A private museum in Marrakech plans to relaunch next year, coinciding with the opening of the city’s inaugural 1:54 Contemporary African Art fair, in a bid to attract international attention to Morocco’s art scene. The Museum of African Contemporary Art Al Maaden (Macaal), which is located on the outskirts of the capital, was inaugurated in November 2016 during the United Nations climate change conference (COP22) in what it describes as a “local launch” and will invite international guests on 24 February to see its programming.
“Touria El Glaoui, the 1:54 fair director, and I linked up together to launch both our initiatives at the same time to ensure maximum impact to the international art world,” says Othman Lazraq, the president of Macaal. The not-for-profit museum is funded by Othman and his father Alami Lazraq, named by Forbes as one of the wealthiest men in Africa, who together run the property development company Groupe Alliances, the largest builder of hotels in Morocco. The museum project is part of the company’s charitable Fondation Alliances, and houses the Lazraq’s 2,000-strong collection of Modern and contemporary African art.
Macaal will relaunch with two new exhibitions. A group photography show called Africa Is No Island (24 February-24 August 2018) will display around 40 artists from the continent and its diaspora, partly chosen from Fondation Alliances’s permanent collection. According to a statement, the exhibition aims to “place Moroccan art within the wider context of the African diaspora and highlight the diverse cultural exchange between countries”. The exhibition will include work by the Congolese artist Sammy Baloji, the Italian photographer Nicola Lo Calzo and the acclaimed Moroccan photographer Leila Alaoui, who died following a terrorist attack in Burkina Faso last year. The show has been organised by curators from the Paris-based association Afrique in Visu, which focuses on photography in Africa.

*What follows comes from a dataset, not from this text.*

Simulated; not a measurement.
{"formula": "B6O", "space_group": "R-3m", "property": "Bader charges", "method": {"name": "r²SCAN, with Bader's analysis of the density", "program": "our DFT code", "known_error": "In our tests on over 100 crystals, our DFT code's and VASP's mean charges of an element differed by 0.01 e in the median, and by about 0.3 e at most, in perchlorates, where our DFT code's match a calculation with all the electrons."}, "notes": ["Sites are numbered by element in the order of the structure's list, and are given only where an element's atoms differ by 0.05 e or more.", "A Bader charge is not an oxidation state: in a salt it's usually smaller, and in an alloy it also counts how the atoms share the space.", "Our own script averages the atoms' charges, and gives any maximum of the density on a bond between two like atoms of a non-metal or metalloid to those atoms.", "The remaining notes are on the crystal's structure and ground state.", "The gap in r²SCAN is typically 20 to 30% too narrow, by our tests."], "values": {"mean_charges_e": {"B": 0.28, "O": -1.66}, "charges_of_unlike_sites_e": {"B1": 0.1, "B2": 0.45}, "mean_basin_volumes_Å3": {"B": 6.6, "O": 11.5}}, "structure": {"cell": {"a": 5.372, "c": 12.28}, "sites": [["B", "18h", 0.1104, 0.8896, 0.3875], ["B", "18h", 0.1581, 0.8419, 0.1404], ["O", "6c", 0, 0, 0.122]], "relaxed_in": "r²SCAN", "starting_structure": "a measured one from the Crystallography Open Database"}, "ground_state": {"method": "r²SCAN", "program": "our DFT code", "energy_above_hull_meV_per_atom": 0, "magnetic_order": "none"}, "run_times": {"this_property": ["Our DFT code, r²SCAN single point with Bader charges (14 atoms, 432 k-points): 11 s on 4 vCPUs (AMD EPYC)."]}}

The second exhibition will be on show longterm and will give an overview of the work from the foundation’s collection, which has been amassed by Alami Lazraq over the past 40 years. His collection, which initially focussed on Modern and contemporary Moroccan art, has been expanded to include art from the rest of the continent since Othman joined his father’s foundation seven years ago. The collection holds works by African artists such as Joël Andrianomearisoa, Serge Attukwei Clottey and Abdoulaye Konaté and Chéri Samba and artists from the Maghreb, including Farid Belkahia, Meriem Bouderbala and Moataz Nasr. “It is a dialogue between both established and emerging artists. The collection includes a variety of media such as digital art, painting and sculpture,” Othman says.
The biannual art fair 1:54, which takes its name from the 54 countries that make up the African continent, will launch its first African edition in Marrakech in February too. The expansion follows successful fairs in London and New York. The Moroccan-born El Glaoui says she chose Morocco to host the fair as it has “one of the most dynamic art scenes on the continent”. She had initially hoped that the fair would coincide with the Biennale de Marrakech, but the seventh edition of the exhibition has been cancelled this year due to lack of funds. “The fair will step in culturally in 2018, while the biennial organises itself for a comeback in 2020,” El Glaoui says.